◆ **GIVEN TEXT**:

╭──

CONSULTING AGREEMENT

 

This CONSULTING AGREEMENT (this "Agreement") is made effective as of the 25th day of August, 2008 (the "Effective Date"), by and between The Amacore Group, Inc., a Delaware Corporation (the "Company"), and Giuseppe Crisafi, an individual resident living in London, United Kingdom (the "Consultant").

 

RECITALS:

 

WHEREAS, the Company desires to engage the Consultant to perform the consulting services as more fully set forth herein; and

 

WHEREAS, the Consultant desires to be engaged by the Company on the terms and conditions set forth in this Agreement.

╰──

◆ **PROBLEM STATEMENT**:
Check the three statements below against the consulting agreement. For each one, answer yes if it agrees with the text or no if it does not, and quote the deciding words exactly.
1. The agreement is made effective as of the 15th day of August, 2008.
2. The Amacore Group, Inc. is a Delaware corporation.
3. The Consultant lives in London, United Kingdom.

◆ **INFORMATION SHOWN**:
╭──

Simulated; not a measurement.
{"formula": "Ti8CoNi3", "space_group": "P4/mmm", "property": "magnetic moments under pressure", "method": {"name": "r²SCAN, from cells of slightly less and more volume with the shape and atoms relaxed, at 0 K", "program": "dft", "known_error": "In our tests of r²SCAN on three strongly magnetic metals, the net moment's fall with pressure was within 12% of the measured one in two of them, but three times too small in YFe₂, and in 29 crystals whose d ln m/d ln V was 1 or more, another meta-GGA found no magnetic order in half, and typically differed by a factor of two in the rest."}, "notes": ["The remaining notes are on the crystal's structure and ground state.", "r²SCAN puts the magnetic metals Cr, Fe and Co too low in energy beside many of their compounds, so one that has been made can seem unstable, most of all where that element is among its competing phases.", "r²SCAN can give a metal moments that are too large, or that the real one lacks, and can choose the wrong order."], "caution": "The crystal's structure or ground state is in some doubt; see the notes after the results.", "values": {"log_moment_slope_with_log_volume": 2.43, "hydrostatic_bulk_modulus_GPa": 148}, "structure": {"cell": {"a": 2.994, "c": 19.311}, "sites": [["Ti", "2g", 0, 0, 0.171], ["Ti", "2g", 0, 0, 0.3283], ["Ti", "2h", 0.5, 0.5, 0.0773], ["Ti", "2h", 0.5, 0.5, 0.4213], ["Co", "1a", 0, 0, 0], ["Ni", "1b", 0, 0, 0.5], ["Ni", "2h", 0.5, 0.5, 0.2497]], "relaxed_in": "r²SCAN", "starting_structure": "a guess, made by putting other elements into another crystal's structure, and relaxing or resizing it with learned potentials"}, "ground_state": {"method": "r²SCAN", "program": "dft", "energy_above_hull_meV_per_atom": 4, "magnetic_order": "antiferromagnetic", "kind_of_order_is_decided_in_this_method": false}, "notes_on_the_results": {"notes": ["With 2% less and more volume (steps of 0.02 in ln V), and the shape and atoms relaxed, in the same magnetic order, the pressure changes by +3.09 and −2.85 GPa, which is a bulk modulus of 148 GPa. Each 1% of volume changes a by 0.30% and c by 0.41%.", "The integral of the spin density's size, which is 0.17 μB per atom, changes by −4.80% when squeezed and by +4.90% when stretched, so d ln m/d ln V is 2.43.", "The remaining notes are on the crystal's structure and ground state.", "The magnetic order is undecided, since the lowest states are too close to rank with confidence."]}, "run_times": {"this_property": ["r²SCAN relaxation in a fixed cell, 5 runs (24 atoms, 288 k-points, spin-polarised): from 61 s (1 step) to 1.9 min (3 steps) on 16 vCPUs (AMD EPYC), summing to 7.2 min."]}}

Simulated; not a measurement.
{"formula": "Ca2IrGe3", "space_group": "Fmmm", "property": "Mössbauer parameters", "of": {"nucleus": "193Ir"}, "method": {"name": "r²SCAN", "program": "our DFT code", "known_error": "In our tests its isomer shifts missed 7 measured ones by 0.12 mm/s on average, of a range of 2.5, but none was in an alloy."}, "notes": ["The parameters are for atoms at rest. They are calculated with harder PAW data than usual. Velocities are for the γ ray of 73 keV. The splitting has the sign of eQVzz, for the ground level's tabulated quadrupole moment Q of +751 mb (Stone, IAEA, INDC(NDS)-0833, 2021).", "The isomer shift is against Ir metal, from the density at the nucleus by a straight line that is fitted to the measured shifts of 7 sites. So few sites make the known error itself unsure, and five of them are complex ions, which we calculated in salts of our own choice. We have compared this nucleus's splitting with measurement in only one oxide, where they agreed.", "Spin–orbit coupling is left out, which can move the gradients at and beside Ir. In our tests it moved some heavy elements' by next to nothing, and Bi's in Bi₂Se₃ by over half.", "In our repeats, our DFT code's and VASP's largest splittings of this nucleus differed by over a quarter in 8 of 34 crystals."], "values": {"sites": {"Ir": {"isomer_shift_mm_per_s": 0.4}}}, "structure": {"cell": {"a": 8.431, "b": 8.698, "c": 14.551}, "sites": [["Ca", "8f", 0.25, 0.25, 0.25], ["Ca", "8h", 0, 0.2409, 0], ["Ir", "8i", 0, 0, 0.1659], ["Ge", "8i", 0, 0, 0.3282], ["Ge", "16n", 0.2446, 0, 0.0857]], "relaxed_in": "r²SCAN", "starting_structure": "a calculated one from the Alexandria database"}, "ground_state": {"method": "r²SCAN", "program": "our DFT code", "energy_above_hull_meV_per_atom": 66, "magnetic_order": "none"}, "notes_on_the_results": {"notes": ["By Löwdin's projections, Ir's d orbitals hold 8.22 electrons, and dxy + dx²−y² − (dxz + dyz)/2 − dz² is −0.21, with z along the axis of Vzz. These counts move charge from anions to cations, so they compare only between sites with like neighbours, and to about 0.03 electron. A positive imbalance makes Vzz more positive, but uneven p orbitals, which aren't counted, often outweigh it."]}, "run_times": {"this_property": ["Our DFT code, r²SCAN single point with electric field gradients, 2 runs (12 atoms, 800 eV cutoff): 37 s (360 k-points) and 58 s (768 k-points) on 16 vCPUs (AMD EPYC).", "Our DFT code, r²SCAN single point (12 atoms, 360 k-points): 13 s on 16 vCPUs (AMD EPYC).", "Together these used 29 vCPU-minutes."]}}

╰──

◆ **THE COMPLETED TASK**:
1. No: "made effective as of the 25th day of August, 2008"
2. Yes: "The Amacore Group, Inc., a Delaware Corporation"
3. Yes: "an individual resident living in London, United Kingdom (the "Consultant")"